## ACTIVITY
One range is to be output from the listing below, exactly as written: the line with "Rb2TlNiF6 (space group" to the line with "C10H16N8O3 (space group", both kept.

## RECORDS PROVIDED
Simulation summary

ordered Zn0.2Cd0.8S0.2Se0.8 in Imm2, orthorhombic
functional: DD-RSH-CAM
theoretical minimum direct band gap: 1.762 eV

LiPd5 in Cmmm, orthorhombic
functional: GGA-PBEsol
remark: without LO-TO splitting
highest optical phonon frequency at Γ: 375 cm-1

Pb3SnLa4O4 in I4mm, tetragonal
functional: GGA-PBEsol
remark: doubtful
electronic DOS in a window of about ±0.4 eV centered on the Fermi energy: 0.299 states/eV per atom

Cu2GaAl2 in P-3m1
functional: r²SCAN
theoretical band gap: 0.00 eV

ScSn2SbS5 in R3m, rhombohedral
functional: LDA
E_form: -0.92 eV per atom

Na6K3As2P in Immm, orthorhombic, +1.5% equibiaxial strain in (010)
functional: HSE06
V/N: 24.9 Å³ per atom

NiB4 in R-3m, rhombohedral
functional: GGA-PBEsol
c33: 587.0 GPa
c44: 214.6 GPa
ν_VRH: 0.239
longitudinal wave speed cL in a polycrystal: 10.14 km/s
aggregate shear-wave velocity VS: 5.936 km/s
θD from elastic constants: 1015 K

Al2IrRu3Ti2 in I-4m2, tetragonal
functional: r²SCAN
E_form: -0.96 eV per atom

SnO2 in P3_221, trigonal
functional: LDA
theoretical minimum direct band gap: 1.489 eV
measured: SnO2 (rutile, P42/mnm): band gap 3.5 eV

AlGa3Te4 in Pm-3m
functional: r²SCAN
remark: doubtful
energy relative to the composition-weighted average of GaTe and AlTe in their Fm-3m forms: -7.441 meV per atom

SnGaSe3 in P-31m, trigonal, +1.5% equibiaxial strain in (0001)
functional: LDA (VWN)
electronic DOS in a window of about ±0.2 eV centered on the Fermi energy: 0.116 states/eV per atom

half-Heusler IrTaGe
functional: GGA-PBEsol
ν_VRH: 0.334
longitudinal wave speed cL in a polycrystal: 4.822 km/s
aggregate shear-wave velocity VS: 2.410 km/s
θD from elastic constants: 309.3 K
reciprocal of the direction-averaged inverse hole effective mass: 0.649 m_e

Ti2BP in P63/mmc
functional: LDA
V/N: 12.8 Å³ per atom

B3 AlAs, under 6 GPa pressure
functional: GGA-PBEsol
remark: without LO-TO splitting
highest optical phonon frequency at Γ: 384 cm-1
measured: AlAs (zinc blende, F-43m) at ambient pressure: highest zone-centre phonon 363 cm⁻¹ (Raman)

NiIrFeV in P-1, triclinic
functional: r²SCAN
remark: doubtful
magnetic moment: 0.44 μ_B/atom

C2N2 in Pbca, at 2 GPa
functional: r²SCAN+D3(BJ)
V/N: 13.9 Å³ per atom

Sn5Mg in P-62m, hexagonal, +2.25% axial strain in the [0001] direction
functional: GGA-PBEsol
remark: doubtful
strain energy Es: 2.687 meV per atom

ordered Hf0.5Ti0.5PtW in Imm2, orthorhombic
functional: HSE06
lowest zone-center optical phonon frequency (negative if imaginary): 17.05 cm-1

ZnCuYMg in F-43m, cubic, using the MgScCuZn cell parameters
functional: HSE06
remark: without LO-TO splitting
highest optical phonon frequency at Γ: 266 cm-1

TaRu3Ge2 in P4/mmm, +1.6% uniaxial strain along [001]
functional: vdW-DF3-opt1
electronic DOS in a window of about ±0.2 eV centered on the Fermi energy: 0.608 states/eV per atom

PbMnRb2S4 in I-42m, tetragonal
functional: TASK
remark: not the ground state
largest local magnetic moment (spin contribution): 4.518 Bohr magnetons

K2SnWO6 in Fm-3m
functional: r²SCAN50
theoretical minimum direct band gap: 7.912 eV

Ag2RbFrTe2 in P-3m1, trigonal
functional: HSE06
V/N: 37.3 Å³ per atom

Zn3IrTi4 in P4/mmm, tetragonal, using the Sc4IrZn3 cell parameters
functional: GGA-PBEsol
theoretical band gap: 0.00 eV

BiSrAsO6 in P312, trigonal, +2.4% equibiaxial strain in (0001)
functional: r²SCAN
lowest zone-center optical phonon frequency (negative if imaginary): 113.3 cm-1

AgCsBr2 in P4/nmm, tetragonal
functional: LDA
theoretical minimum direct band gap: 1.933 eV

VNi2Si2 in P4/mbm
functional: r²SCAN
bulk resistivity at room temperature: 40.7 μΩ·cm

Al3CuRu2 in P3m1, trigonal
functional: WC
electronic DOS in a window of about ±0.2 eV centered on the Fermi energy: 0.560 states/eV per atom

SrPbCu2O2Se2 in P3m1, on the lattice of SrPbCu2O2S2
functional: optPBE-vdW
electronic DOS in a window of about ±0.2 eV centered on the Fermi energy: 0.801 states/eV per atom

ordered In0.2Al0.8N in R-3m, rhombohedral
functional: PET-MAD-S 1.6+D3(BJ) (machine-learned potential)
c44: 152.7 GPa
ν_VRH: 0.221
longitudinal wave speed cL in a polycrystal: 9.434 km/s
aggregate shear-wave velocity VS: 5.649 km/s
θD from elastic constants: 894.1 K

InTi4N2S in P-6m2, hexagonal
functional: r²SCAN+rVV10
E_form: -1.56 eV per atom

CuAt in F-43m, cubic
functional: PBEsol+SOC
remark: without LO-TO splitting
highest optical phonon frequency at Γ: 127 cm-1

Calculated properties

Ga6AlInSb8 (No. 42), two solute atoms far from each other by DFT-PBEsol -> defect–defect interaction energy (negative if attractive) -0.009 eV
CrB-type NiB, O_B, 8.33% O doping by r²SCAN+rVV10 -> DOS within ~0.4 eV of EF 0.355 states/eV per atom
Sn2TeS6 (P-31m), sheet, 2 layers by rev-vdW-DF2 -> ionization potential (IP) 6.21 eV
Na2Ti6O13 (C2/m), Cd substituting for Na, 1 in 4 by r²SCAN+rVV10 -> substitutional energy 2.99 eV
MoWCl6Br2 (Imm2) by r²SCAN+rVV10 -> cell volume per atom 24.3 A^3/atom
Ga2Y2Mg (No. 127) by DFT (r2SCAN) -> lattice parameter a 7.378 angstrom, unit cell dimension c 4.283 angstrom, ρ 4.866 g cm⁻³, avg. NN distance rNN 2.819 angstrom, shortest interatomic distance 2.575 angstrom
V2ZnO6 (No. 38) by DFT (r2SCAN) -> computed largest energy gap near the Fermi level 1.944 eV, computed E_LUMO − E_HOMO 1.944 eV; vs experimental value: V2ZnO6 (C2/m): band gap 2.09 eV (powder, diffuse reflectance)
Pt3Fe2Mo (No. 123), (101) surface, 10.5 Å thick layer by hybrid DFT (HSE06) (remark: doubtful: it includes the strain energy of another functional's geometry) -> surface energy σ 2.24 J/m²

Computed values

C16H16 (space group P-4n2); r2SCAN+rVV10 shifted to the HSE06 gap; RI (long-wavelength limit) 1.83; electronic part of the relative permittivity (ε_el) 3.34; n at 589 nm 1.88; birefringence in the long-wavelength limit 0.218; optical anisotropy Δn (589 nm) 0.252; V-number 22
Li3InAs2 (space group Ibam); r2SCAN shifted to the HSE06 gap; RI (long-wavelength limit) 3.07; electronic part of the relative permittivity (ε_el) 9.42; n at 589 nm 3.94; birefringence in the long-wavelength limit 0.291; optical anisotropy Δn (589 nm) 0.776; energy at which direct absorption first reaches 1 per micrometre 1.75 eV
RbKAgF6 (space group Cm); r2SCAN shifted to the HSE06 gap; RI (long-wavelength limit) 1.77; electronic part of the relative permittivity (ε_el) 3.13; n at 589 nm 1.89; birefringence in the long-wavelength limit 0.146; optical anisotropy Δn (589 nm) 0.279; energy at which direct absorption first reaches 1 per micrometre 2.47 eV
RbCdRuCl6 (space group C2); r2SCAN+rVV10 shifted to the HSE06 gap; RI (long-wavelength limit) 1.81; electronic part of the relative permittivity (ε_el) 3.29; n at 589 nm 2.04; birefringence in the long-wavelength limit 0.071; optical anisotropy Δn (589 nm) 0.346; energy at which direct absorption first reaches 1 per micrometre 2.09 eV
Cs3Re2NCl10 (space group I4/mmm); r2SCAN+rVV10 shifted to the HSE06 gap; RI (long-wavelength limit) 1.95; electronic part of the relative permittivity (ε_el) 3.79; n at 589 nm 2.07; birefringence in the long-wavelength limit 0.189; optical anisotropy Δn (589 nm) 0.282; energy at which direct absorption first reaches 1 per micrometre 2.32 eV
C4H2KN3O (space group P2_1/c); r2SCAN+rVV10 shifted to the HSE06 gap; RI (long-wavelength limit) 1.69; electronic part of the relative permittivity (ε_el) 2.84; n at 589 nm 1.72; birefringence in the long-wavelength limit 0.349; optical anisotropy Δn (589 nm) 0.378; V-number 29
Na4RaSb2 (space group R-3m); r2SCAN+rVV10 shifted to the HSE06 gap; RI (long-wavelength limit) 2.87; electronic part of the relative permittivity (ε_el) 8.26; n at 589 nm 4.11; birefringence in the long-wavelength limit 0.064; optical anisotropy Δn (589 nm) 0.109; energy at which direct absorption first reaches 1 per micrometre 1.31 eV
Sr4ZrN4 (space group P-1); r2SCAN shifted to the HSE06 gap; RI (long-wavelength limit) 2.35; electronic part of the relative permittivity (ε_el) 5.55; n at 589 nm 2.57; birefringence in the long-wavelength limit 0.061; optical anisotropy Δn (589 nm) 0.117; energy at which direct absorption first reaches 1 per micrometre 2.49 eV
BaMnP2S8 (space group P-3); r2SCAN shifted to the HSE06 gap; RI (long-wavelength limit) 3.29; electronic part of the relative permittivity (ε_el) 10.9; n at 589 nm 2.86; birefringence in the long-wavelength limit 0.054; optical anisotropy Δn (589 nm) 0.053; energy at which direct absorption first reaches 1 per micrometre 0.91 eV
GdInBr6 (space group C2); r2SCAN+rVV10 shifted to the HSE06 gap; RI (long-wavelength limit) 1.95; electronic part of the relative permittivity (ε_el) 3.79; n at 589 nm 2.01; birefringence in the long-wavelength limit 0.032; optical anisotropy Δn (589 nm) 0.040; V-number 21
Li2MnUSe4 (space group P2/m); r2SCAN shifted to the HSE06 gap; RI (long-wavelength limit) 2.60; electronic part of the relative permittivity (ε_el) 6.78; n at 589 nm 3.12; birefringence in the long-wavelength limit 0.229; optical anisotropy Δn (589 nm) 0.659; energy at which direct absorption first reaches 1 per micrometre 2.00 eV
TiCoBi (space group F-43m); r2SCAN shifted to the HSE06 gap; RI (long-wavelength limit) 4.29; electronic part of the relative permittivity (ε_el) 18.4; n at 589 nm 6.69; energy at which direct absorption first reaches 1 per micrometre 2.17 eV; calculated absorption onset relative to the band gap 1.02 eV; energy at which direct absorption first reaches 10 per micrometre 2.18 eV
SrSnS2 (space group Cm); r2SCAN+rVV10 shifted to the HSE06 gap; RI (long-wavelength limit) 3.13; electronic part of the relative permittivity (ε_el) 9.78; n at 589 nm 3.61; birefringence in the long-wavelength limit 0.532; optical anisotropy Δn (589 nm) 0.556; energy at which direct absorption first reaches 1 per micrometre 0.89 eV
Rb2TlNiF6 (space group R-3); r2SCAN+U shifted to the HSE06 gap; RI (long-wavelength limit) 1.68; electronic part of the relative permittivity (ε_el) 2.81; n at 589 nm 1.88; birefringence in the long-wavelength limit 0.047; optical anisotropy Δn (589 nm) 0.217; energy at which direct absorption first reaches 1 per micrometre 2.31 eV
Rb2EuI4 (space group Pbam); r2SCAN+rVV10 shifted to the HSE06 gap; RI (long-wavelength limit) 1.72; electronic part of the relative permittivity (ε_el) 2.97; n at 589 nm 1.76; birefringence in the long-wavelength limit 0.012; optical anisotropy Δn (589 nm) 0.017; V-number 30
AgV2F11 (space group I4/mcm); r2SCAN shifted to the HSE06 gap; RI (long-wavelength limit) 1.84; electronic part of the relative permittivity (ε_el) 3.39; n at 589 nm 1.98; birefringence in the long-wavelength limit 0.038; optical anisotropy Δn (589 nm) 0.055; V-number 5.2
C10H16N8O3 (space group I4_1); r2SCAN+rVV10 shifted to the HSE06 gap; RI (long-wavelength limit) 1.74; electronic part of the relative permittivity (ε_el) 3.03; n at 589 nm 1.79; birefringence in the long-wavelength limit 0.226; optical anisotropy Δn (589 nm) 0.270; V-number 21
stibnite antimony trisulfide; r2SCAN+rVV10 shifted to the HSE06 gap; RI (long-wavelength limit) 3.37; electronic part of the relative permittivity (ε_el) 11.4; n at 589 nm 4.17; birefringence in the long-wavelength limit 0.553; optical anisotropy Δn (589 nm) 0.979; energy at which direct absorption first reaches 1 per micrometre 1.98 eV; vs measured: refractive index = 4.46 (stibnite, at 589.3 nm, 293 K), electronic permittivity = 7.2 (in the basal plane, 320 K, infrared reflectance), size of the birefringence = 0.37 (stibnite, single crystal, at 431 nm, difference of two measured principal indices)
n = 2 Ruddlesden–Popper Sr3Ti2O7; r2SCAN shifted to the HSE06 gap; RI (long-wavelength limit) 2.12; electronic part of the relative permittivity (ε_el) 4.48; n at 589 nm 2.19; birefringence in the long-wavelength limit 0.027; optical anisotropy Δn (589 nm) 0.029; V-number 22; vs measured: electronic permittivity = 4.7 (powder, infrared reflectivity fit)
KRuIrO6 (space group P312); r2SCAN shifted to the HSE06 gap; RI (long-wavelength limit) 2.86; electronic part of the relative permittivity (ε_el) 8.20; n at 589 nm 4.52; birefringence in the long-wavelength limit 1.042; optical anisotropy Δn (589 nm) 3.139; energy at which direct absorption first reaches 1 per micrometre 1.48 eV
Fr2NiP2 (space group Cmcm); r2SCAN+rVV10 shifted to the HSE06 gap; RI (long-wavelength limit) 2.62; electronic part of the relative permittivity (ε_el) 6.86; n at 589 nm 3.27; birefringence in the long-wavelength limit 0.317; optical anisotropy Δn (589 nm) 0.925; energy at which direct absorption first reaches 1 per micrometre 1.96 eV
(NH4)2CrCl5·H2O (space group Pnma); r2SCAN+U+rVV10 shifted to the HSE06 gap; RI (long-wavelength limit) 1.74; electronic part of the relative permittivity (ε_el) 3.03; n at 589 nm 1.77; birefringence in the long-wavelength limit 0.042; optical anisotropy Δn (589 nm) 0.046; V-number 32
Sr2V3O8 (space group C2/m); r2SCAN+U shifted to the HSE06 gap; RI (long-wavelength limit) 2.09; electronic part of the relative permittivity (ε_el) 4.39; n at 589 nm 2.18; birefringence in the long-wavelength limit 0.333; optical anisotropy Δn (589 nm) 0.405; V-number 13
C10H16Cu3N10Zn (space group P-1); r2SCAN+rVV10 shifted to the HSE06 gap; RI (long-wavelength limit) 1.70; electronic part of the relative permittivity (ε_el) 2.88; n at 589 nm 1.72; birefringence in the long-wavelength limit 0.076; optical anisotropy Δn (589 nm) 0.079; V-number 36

## TASK OUTPUT
Rb2TlNiF6 (space group R-3); r2SCAN+U shifted to the HSE06 gap; RI (long-wavelength limit) 1.68; electronic part of the relative permittivity (ε_el) 2.81; n at 589 nm 1.88; birefringence in the long-wavelength limit 0.047; optical anisotropy Δn (589 nm) 0.217; energy at which direct absorption first reaches 1 per micrometre 2.31 eV
Rb2EuI4 (space group Pbam); r2SCAN+rVV10 shifted to the HSE06 gap; RI (long-wavelength limit) 1.72; electronic part of the relative permittivity (ε_el) 2.97; n at 589 nm 1.76; birefringence in the long-wavelength limit 0.012; optical anisotropy Δn (589 nm) 0.017; V-number 30
AgV2F11 (space group I4/mcm); r2SCAN shifted to the HSE06 gap; RI (long-wavelength limit) 1.84; electronic part of the relative permittivity (ε_el) 3.39; n at 589 nm 1.98; birefringence in the long-wavelength limit 0.038; optical anisotropy Δn (589 nm) 0.055; V-number 5.2
C10H16N8O3 (space group I4_1); r2SCAN+rVV10 shifted to the HSE06 gap; RI (long-wavelength limit) 1.74; electronic part of the relative permittivity (ε_el) 3.03; n at 589 nm 1.79; birefringence in the long-wavelength limit 0.226; optical anisotropy Δn (589 nm) 0.270; V-number 21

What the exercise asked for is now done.